主 题: Geometry and Analysis
报告人: Prof. Han Yongsheng ( Auburn University, USA )
时 间: 2014-06-04 16:00-17:00
地 点: 理科一号楼1418（主持人：刘和平）
Geometric considerations enter in a decisive way in many questions of harmonic analysis. In explicit form such ideas arose first in the estimation of the Fourier transform of surface-carried measure; they have since played a key role in averages over lower-dimensional varieties, restriction theorems, in connection with the study of oscillatory integrals and Fourier integral operators, and in application to linear and non-linear dispersive equations.

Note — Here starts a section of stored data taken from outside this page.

monoclinic La3 O12 V4 Zr1 [Pm, monoclinic], neutral O vacancy, under oxygen-rich conditions by ML-DFT (r2SCAN) → defect formation enthalpy ΔHf 5.9 eV
cubic Rb3VO4 (rubidium orthovanadate) [P213, cubic], neutral Rb vacancy, under rubidium-rich conditions by ML-DFT (r2SCAN) → defect formation enthalpy ΔHf 4.2 eV
monoclinic B3 Ba1 C2 N1 [C2/c, monoclinic], neutral N vacancy, under nitrogen-rich conditions by ML-DFT (r2SCAN) → defect formation enthalpy ΔHf 5.7 eV
orthorhombic K2 O7 Te2 [Imma, orthorhombic], neutral O vacancy, under oxygen-rich conditions by ML-r2SCAN+rVV10 → defect formation enthalpy ΔHf 1.7 eV
orthorhombic Co1 Mn1 Sn1 [Pnma, orthorhombic], neutral Co vacancy, under cobalt-rich conditions by ML-DFT (r2SCAN) → defect formation enthalpy ΔHf 0.3 eV
monoclinic In1 Pt2 Te1 [P21/c, monoclinic], neutral In vacancy, under indium-rich conditions by ML-DFT (r2SCAN) → defect formation enthalpy ΔHf 2.5 eV
tetragonal Se3 Tm4 V1 [I4/mmm, tetragonal], neutral Se vacancy, under selenium-rich conditions by ML-DFT (r2SCAN) → defect formation enthalpy ΔHf 4.7 eV
C11H14O4 [P21], neutral O vacancy, O-rich by ML-r2SCAN+rVV10 → defect formation enthalpy ΔHf 2.6 eV
rhombohedral Al3 B1 C1 [R3m, rhombohedral], neutral B vacancy, under boron-rich conditions by ML-DFT (r2SCAN) → defect formation enthalpy ΔHf 2.0 eV
orthorhombic Sr2CuO3 (distrontium cuprate) [Immm, orthorhombic], neutral Cu vacancy, under copper-rich conditions by ML-DFT (r2SCAN) → defect formation enthalpy ΔHf 1.8 eV
triclinic Al1 Ga3 Mg1 O7 [P1, triclinic], neutral O vacancy, under oxygen-rich conditions by ML-DFT (r2SCAN) → defect formation enthalpy ΔHf 4.7 eV
orthorhombic CdSiP2 (cadmium silicon phosphide) [Pna21, orthorhombic], neutral Cd vacancy, under cadmium-rich conditions by ML-r2SCAN+rVV10 → defect formation enthalpy ΔHf 3.3 eV
rhombohedral Cs1 Pr1 S2 [R-3m, rhombohedral], neutral S vacancy, under sulfur-rich conditions by ML-r2SCAN+rVV10 → defect formation enthalpy ΔHf 5.0 eV
trigonal Al15 Co15 Nb1 Nd3 Sn2 [P3m1, trigonal], neutral Nb vacancy, under niobium-rich conditions by ML-DFT (r2SCAN) → defect formation enthalpy ΔHf 1.7 eV
monoclinic Ag2 O4 Ti1 [C2/m, monoclinic], neutral O vacancy, under oxygen-rich conditions by ML-DFT (r2SCAN) → defect formation enthalpy ΔHf 0.5 eV
triclinic Ca1 Cu3 Li1 S3 Se4 Sn2 [P-1, triclinic], neutral Sn vacancy, under tin-rich conditions by ML-DFT (r2SCAN) → defect formation enthalpy ΔHf 2.7 eV
Rh2Ga9 [Pc], neutral Rh vacancy, Rh-rich by ML-DFT (r2SCAN) → defect formation enthalpy ΔHf 2.6 eV
orthorhombic O6 Ra1 Sb2 [Cmcm, orthorhombic], neutral Sb vacancy, under antimony-rich conditions by ML-DFT (r2SCAN) → defect formation enthalpy ΔHf 10.7 eV
monoclinic HoNiO3 (holmium nickelate) [P21/m, monoclinic], neutral Ni vacancy, under nickel-rich conditions by ML-r2SCAN+U → defect formation enthalpy ΔHf 4.3 eV
HgZn4Se5 [I-4m2], neutral Se vacancy, Se-rich by ML-hybrid DFT (HSE06) → defect formation enthalpy ΔHf 2.0 eV
hexagonal NbB2 (niobium diboride) [P6/mmm, hexagonal], neutral Nb vacancy, under niobium-rich conditions by ML-DFT (r2SCAN) → defect formation enthalpy ΔHf 1.2 eV
tetragonal Ag1 In3 Sc12 [P4/mmm, tetragonal], neutral Sc vacancy, under scandium-rich conditions by ML-DFT (r2SCAN) → defect formation enthalpy ΔHf 1.3 eV
trigonal Cu3 Sb1 Te4 [P-31m, trigonal], neutral Te vacancy, under tellurium-rich conditions by ML-DFT (r2SCAN) → defect formation enthalpy ΔHf 1.1 eV
monoclinic Ge1 O8 Ra1 V2 [C2/m, monoclinic], neutral Ge vacancy, under germanium-rich conditions by ML-DFT (r2SCAN) → defect formation enthalpy ΔHf 10.7 eV
Sr2Ag5Ge3 [Ibam], neutral Sr vacancy, Sr-rich by ML-DFT (r2SCAN) → defect formation enthalpy ΔHf 3.5 eV
orthorhombic Ga1 Mg5 Pd6 [Immm, orthorhombic], neutral Pd vacancy, under palladium-rich conditions by ML-DFT (r2SCAN) → defect formation enthalpy ΔHf 1.5 eV
monoclinic Cu3 In3 O8 [P21/c, monoclinic], neutral In vacancy, under indium-rich conditions by ML-DFT (r2SCAN) → defect formation enthalpy ΔHf 6.8 eV
monoclinic Ga1 O1 S1 Sn1 [P21/c, monoclinic], neutral Sn vacancy, under tin-rich conditions by ML-DFT (r2SCAN) → defect formation enthalpy ΔHf 1.4 eV
orthorhombic Dy5 Mn3 Se7 Te6 [Cmcm, orthorhombic], neutral Mn vacancy, under manganese-rich conditions by ML-r2SCAN+rVV10 → defect formation enthalpy ΔHf 2.0 eV
rhombohedral O9 Ra3 Sn2 [R-3c, rhombohedral], neutral O vacancy, under oxygen-rich conditions by ML-DFT (r2SCAN) → defect formation enthalpy ΔHf 0.4 eV
orthorhombic Ca1 Pt1 Zn2 [Cmcm, orthorhombic], neutral Ca vacancy, under calcium-rich conditions by ML-DFT (r2SCAN) → defect formation enthalpy ΔHf 2.7 eV
trigonal K2 Pd2 Sn1 [P-3m1, trigonal], neutral K vacancy, under potassium-rich conditions by ML-DFT (r2SCAN) → defect formation enthalpy ΔHf 1.2 eV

In this talk, we will consider another fundamental occurrence of geometric concepts related to singular integrals and function spaces. The classical theory of Calderon-Zygmund singular integral operators as well as the theory of function spaces were based on extensive use of convolution operators and on the Fourier transform. However, it is now possible to extend most of those ideas and results to spaces of homogeneous type. As Meyer remarked in his preface to the book written by Deng Donggao and Han Yongsheng, “One is amazed by the dramatic changes that occurred in analysis during the twentieth century. In the 1930s complex methods and Fourier series played a seminal role. After many improvements, mostly achieved by the Calderon-Zygmund school, the action takes place today on spaces of homogeneous type. No group structure is available, the Fourier transform is missing, but a version of harmonic analysis is still present. Indeed the geometry is conducting the analysis.”
In this talk, we will describe how the geometry conducts the analysis on spaces of homogeneous type introduced by Coifman and Weiss in the early 1970s.